• **Task requirements**
For the records that follow, please set down exactly the lines between the one holding "Te 3.42 2.888 25.576" and the one holding "Th 8.374 4.758 14.253", inclusive, and only those.

• **Information supplied**
▼

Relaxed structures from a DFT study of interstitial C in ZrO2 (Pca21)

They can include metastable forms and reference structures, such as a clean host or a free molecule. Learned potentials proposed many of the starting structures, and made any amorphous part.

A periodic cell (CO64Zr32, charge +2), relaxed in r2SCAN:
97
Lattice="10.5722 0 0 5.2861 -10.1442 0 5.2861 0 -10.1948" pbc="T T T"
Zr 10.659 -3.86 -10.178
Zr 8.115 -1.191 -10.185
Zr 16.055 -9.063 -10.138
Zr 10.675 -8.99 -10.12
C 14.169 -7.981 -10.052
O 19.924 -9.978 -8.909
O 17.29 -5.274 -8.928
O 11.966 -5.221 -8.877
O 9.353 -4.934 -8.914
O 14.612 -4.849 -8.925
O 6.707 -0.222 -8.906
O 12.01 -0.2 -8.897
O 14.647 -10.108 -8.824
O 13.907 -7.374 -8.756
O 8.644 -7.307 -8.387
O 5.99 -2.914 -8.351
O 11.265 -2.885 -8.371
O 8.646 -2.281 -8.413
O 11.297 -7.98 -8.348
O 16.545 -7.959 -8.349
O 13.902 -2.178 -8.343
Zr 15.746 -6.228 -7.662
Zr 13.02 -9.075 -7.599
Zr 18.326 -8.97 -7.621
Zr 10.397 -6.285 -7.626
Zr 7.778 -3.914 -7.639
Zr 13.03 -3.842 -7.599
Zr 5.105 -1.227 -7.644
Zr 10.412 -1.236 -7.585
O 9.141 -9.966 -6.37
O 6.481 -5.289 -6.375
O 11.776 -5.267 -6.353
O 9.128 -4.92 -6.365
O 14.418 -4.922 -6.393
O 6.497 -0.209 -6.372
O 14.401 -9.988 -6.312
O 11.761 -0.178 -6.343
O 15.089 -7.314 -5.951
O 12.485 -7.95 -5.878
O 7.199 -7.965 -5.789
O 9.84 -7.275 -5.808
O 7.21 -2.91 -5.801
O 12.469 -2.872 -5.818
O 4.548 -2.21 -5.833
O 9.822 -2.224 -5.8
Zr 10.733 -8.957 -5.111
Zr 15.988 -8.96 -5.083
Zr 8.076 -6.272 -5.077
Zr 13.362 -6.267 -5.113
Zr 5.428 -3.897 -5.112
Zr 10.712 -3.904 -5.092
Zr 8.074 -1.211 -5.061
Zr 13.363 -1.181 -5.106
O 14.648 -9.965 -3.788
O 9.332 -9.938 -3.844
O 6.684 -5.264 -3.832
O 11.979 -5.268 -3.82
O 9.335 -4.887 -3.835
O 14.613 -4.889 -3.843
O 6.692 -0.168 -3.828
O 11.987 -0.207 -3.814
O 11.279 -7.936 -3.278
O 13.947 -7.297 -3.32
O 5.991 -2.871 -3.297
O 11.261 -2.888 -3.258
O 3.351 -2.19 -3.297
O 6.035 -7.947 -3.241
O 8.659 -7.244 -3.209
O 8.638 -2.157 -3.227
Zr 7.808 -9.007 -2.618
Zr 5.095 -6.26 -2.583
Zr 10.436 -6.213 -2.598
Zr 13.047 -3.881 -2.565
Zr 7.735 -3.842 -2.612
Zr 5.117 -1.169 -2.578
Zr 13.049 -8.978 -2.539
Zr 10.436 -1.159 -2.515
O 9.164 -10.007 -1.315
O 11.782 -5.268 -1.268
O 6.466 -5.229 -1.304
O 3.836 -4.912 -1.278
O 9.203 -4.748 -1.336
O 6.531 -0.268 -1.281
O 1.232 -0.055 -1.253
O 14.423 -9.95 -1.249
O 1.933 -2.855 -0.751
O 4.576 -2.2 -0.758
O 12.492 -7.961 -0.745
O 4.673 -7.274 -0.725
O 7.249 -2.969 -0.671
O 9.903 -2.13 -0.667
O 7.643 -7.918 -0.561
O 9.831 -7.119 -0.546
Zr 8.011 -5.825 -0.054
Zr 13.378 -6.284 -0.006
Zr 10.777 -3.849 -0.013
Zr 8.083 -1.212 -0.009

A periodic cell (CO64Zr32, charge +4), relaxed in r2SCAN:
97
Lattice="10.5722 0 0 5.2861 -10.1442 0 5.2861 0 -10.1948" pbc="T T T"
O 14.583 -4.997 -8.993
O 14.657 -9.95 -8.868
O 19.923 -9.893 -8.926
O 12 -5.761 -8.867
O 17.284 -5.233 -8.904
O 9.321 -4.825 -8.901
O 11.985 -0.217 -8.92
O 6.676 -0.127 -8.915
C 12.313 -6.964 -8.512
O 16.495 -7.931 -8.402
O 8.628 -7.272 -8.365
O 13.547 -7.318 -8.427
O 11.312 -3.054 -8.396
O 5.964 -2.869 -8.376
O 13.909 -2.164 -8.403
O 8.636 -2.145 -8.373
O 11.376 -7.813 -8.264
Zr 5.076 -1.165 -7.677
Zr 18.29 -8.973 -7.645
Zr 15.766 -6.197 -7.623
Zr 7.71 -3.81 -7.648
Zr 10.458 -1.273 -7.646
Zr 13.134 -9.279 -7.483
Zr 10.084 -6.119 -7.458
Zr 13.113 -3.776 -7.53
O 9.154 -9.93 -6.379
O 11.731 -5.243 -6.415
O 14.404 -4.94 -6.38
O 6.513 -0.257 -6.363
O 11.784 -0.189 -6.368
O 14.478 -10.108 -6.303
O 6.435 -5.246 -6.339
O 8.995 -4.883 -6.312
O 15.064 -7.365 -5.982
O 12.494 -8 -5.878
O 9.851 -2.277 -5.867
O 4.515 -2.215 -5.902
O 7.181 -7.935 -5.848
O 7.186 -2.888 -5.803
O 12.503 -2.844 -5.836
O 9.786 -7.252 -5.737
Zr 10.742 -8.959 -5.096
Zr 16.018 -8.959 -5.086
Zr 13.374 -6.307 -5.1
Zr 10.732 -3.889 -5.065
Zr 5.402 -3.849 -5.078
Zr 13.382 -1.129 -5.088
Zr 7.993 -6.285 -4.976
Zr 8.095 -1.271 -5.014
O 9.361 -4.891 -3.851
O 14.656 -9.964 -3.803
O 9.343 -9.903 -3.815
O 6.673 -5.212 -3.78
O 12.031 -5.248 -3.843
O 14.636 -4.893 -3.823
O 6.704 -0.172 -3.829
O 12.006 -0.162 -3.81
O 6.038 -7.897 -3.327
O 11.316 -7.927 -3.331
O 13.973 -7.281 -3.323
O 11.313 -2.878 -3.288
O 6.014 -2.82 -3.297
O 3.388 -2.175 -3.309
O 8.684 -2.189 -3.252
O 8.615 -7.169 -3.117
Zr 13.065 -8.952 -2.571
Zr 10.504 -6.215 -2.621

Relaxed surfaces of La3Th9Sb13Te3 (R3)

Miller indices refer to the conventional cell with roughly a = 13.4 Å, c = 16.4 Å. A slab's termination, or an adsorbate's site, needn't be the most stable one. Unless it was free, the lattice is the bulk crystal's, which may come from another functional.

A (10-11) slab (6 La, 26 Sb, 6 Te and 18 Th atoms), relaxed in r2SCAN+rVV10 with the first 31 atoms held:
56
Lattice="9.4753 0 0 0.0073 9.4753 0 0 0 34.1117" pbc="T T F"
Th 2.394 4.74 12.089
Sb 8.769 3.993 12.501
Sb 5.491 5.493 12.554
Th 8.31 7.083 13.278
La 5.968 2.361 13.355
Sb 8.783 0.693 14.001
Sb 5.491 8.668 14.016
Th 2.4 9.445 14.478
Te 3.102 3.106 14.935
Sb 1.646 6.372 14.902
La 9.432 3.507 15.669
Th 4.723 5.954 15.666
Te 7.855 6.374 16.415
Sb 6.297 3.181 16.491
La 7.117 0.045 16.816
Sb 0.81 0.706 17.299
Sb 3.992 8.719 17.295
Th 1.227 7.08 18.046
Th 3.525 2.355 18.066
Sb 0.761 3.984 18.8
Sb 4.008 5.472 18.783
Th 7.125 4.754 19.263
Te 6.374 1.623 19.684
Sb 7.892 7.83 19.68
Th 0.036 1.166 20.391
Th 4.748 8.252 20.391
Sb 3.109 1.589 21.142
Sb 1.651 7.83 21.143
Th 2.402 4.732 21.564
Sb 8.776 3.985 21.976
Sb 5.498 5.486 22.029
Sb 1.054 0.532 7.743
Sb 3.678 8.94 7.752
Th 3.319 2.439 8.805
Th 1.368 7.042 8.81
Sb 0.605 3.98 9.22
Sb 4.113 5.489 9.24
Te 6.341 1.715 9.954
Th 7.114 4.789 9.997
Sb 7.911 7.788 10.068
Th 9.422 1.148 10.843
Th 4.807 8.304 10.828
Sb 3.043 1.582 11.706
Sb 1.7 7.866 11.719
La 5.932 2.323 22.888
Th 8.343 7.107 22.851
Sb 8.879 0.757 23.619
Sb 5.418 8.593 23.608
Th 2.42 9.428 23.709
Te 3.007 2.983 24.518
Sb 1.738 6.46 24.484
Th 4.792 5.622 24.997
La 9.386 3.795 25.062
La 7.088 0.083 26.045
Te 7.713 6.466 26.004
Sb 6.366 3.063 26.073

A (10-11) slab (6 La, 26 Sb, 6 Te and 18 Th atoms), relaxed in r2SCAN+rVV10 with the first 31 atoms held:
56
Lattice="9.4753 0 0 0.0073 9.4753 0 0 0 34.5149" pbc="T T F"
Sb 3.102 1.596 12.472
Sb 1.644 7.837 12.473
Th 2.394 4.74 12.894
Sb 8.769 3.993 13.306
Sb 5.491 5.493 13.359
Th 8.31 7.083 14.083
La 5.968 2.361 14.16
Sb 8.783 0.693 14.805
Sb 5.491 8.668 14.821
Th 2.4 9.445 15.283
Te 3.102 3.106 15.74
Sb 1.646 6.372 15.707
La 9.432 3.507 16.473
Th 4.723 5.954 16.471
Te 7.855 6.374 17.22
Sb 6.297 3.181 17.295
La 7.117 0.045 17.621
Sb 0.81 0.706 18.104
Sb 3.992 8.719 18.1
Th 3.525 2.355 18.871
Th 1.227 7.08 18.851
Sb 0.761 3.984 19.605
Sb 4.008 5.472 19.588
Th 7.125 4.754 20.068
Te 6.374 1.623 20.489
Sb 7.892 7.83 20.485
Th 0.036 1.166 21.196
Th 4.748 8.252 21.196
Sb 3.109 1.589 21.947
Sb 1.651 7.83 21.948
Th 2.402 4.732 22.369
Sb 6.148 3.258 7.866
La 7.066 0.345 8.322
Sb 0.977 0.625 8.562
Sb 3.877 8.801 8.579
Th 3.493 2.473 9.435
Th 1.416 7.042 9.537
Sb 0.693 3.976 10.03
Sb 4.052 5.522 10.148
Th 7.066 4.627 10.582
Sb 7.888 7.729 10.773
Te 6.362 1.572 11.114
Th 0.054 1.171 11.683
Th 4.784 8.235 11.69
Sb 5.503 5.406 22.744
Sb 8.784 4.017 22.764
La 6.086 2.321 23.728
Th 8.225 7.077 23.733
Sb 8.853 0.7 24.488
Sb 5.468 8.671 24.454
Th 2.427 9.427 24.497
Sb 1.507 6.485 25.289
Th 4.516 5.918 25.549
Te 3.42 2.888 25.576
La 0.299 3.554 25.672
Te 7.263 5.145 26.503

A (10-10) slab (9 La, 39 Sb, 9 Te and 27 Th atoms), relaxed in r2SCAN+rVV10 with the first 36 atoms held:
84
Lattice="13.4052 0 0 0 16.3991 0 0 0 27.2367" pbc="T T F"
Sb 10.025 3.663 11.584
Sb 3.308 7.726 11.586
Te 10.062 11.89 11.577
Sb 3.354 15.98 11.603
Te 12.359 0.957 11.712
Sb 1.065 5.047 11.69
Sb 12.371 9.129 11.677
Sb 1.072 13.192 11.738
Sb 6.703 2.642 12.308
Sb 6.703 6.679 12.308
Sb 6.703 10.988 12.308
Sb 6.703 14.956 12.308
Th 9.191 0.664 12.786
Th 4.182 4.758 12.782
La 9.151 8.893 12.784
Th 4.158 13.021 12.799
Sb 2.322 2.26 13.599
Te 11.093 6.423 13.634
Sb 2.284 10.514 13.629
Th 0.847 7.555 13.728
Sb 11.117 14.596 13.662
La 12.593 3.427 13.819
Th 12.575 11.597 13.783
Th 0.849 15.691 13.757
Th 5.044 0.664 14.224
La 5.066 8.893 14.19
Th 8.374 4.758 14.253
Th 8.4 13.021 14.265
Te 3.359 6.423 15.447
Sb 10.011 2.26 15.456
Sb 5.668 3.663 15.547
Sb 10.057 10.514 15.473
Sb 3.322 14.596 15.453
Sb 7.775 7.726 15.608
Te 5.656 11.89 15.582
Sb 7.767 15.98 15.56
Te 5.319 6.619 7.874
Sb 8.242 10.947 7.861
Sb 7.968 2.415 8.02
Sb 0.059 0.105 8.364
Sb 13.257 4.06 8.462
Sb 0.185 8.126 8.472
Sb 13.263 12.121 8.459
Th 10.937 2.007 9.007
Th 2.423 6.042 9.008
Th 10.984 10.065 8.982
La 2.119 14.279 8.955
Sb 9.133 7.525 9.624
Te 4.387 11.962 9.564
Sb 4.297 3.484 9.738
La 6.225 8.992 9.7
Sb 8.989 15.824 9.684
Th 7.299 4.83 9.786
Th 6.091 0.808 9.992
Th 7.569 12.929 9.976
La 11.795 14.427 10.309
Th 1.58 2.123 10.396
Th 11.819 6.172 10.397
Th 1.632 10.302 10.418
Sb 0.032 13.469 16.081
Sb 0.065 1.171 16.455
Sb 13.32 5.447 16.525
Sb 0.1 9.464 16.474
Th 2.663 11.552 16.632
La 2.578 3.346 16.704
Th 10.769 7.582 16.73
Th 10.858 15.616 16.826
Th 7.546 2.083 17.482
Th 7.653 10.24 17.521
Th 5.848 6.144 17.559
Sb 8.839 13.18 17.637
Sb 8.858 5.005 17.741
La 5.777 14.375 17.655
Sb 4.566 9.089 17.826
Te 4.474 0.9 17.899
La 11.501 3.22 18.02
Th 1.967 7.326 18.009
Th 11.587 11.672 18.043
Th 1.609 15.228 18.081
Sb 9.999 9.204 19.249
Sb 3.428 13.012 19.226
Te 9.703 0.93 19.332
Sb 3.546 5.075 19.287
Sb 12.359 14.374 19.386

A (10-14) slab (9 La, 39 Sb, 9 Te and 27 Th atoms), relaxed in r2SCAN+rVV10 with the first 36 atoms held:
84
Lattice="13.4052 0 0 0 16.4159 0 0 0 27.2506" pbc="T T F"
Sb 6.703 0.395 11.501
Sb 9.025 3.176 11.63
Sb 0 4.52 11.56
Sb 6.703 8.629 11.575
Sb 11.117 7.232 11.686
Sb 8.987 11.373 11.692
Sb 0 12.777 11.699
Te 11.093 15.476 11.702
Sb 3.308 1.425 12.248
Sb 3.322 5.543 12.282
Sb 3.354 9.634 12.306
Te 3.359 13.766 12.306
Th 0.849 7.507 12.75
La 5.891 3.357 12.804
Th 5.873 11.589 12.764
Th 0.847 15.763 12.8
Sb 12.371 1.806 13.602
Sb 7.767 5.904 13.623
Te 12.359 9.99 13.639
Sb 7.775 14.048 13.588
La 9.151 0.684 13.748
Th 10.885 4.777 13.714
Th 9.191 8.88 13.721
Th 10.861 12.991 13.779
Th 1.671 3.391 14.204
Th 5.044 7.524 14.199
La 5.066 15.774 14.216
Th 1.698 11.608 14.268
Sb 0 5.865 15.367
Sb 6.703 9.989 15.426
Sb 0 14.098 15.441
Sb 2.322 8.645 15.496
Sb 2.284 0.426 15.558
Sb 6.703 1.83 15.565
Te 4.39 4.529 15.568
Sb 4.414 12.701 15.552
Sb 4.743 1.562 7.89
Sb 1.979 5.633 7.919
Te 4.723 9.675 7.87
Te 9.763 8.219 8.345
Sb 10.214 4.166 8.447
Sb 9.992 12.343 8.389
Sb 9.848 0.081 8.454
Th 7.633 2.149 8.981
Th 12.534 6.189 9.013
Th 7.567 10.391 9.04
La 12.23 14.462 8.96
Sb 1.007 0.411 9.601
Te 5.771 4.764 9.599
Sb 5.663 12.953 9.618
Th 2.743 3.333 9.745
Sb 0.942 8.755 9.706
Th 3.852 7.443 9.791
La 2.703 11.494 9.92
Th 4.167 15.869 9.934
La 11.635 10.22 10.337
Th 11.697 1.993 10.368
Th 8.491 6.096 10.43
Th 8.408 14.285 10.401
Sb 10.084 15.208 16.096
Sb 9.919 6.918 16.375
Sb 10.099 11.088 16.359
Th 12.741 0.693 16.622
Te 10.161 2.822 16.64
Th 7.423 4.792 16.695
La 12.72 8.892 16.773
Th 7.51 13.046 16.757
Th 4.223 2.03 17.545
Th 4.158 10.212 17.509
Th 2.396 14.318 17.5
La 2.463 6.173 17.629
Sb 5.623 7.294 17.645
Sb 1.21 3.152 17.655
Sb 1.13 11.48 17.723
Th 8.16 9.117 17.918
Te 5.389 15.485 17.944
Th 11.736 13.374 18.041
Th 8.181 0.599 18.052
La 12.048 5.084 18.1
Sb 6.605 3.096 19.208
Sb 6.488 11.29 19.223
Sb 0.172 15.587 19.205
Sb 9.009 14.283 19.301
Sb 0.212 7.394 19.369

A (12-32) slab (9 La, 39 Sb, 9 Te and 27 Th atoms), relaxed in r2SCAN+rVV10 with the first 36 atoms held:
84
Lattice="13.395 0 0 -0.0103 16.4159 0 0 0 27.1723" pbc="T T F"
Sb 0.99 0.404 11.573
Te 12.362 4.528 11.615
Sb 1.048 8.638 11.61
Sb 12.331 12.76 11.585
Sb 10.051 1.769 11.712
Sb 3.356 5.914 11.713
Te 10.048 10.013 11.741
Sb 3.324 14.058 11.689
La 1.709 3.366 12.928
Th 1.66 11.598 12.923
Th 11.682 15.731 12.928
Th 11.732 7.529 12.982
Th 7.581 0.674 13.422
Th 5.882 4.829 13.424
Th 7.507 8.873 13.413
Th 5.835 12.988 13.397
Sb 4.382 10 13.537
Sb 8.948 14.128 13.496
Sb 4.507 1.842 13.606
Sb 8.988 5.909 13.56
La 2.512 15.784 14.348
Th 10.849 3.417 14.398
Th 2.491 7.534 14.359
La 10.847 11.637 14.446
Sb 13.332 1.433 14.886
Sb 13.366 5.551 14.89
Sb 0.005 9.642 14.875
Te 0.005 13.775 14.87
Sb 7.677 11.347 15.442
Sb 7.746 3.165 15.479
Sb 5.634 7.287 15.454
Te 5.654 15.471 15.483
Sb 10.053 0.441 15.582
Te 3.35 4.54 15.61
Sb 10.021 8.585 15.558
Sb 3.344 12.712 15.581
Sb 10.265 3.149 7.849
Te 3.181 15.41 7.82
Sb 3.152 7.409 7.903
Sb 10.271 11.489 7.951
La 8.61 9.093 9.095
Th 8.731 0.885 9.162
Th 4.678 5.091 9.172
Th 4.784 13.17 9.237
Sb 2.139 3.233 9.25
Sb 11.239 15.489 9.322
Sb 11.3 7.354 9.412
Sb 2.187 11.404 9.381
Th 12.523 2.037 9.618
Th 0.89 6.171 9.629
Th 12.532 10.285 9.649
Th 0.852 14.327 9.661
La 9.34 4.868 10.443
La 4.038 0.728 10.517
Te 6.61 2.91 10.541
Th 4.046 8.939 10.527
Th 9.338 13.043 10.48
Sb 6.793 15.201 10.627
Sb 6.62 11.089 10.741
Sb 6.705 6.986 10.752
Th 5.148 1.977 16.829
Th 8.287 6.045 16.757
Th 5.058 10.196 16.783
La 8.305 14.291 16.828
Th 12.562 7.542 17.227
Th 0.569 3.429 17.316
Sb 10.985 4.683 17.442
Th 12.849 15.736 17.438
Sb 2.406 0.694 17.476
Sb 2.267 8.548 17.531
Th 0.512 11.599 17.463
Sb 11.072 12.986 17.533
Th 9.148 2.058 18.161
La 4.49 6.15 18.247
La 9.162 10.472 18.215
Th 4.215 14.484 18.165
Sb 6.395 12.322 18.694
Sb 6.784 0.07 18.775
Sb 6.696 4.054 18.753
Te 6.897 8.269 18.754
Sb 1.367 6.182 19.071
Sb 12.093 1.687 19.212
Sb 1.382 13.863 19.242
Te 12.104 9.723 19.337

▲

• **Response to the task**
Te 3.42 2.888 25.576
La 0.299 3.554 25.672
Te 7.263 5.145 26.503

A (10-10) slab (9 La, 39 Sb, 9 Te and 27 Th atoms), relaxed in r2SCAN+rVV10 with the first 36 atoms held:
84
Lattice="13.4052 0 0 0 16.3991 0 0 0 27.2367" pbc="T T F"
Sb 10.025 3.663 11.584
Sb 3.308 7.726 11.586
Te 10.062 11.89 11.577
Sb 3.354 15.98 11.603
Te 12.359 0.957 11.712
Sb 1.065 5.047 11.69
Sb 12.371 9.129 11.677
Sb 1.072 13.192 11.738
Sb 6.703 2.642 12.308
Sb 6.703 6.679 12.308
Sb 6.703 10.988 12.308
Sb 6.703 14.956 12.308
Th 9.191 0.664 12.786
Th 4.182 4.758 12.782
La 9.151 8.893 12.784
Th 4.158 13.021 12.799
Sb 2.322 2.26 13.599
Te 11.093 6.423 13.634
Sb 2.284 10.514 13.629
Th 0.847 7.555 13.728
Sb 11.117 14.596 13.662
La 12.593 3.427 13.819
Th 12.575 11.597 13.783
Th 0.849 15.691 13.757
Th 5.044 0.664 14.224
La 5.066 8.893 14.19
Th 8.374 4.758 14.253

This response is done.